▸ **Work order**
Using the topological sorting summary below, answer these questions. Number your answers the same way, please.
1. What is the in-degree of a vertex?
2. What does it indicate if vertices are left but none has an in-degree of 0?
3. Can a directed acyclic graph have more than one valid topological ordering?
#### Source extract ####
6.10 Topological Sorting (with Examples) | How to find all Topological Orderings of a Graph
Summary
TLDRThis video script introduces topological sorting, a linear ordering of vertices in a directed acyclic graph (DAG), where for every directed edge UV, vertex U comes before V. The script explains that a graph must be directed and acyclic to have a topological sort, and demonstrates the process of finding such an ordering by calculating the in-degree of vertices, removing those with in-degree zero, and updating the graph iteratively. It clarifies that a DAG can have multiple valid topological sorts and illustrates the method with examples, highlighting the impossibility of sorting graphs with cycles.
Takeaways
- 📚 Topological sorting is a linear ordering of vertices in a directed graph such that for every directed edge UV, vertex U comes before V in the ordering.
- ⛔ The graph must be directed and acyclic (DAG) for topological sorting to be possible; undirected graphs or graphs with cycles cannot have topological ordering.
- 🔍 To perform topological sorting, start by identifying the in-degree of each vertex, which is the number of incoming edges to the vertex.
- 🔄 Begin the sorting process by selecting vertices with an in-degree of 0 and deleting them along with their outgoing edges from the graph.
- 🔄 After deletion, update the in-degrees of the affected vertices and repeat the process until all vertices are ordered or no vertices with in-degree 0 are left.
- 🤔 If at any point no vertex with in-degree 0 is found and there are still vertices left, it indicates the presence of a cycle, making topological sorting impossible.
- 🔢 In-degree is recalculated after each deletion of a vertex and its edges to reflect changes in the graph structure.
- 🌐 A directed acyclic graph (DAG) can have more than one valid topological ordering, showcasing the flexibility in the sorting process.
- 📉 The process involves iteratively reducing the in-degree of vertices by removing those with an in-degree of 0 and their associated edges.
- 📈 The topological sort order is constructed incrementally, with vertices being added in the order they satisfy the in-degree of 0 condition.
- 🔗 The presence of a cycle in a graph is a critical factor that prevents the successful completion of a topological sort, as it leads to an impasse in the sorting process.
#### Recorded data ####
Computed values

Compound  Symmetry  Theory  Result
monoclinic Cu1 F5 K1 O1 V1  Cc  r2SCAN+U  energy of the lowest non-altermagnetic order relative to the lowest altermagnetic order -0.5 meV per magnetic atom
hexagonal C2 V1 W1  P63/mmc  r2SCAN meta-GGA  modulus of elasticity in shear 200.3 GPa; elastic modulus (E) 503 GPa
With HSE06 hybrid DFT, we obtain for Hf3Te4 in C2/m a computed Eg (with SOC) of 0.00 eV. With r2SCAN meta-GGA, we obtain for Ca2Ni5Ga4 in Fmmm an elastic stiffness constant C44 of 42.0 GPa, an elastic stiffness constant C55 of 75.6 GPa and an elastic stiffness constant C66 of 37.4 GPa.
At the r²SCAN level, a Ga atom (neighbours O at 1.84, 1.87 and 1.92 Å; H at 1.60 Å; nearest metal Ga at 3.07 Å; 1.6 Å from the defect) at interstitial H (charge -1; as H on metal; nearest metals Ga at 1.6 Å, Zn at 2.1 Å, Ga at 3.2 Å, Zn at 3.4 Å and In at 3.7 Å) in InGaZnO₄ in a low-density amorphous state at 4.75 g/cm³ (remark: such values missed their lab check; a learned potential made the glass; usually not the lowest form at this charge) shows a NQCC C_Q for Ga-71 of 14.6 MHz and a quadrupole asymmetry parameter η of 0.77.

According to LAK on r2SCAN geometries, a Ga atom (neighbours O at 1.85, 1.85 and 1.91 Å; H at 1.55 Å; nearest metal Ga at 2.73 Å; 1.55 Å from the defect) at interstitial H (charge -1; as H on metal; nearest metals Ga at 1.5 Å, Ga at 2.0 Å, Ga at 3.2 Å, Zn at 3.3 Å and Ga at 3.6 Å) in amorphous GaZnO_x (Ga/Zn = 5/1) (remark: such values missed their lab check; a learned potential made the glass; usually not the lowest form at this charge; includes a lasting rearrangement of the glass; the sign means little, as η is near 1) has a NQCC C_Q for Ga-71 of -24.9 MHz and a quadrupole asymmetry parameter η of 0.96.

According to r²SCAN, a Ga atom (bonded to 4 O at 1.81 to 1.86 Å) in Ga₂O₃ in the amorphous state (melt-quench model no. 3, without defects) (remark: such values missed their lab check; a learned potential made the glass; the sign means little, as η is near 1) has a NQCC C_Q for Ga-71 of 17.3 MHz and a quadrupole asymmetry parameter η of 0.94.

At the r²SCAN level, a Ga atom (bonded to 4 O at 1.82 to 1.86 Å) in a-InGaZnO (In:Ga:Zn = 1:1:4) (melt-quench model no. 1, without defects) (remark: such values missed their lab check; a learned potential made the glass) shows a NQCC C_Q for Ga-71 of -12.0 MHz and a quadrupole asymmetry parameter η of 0.33.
####
▸ **Written response**
1. The number of incoming edges to the vertex.
2. The presence of a cycle, which makes topological sorting impossible.
3. Yes, it can have more than one.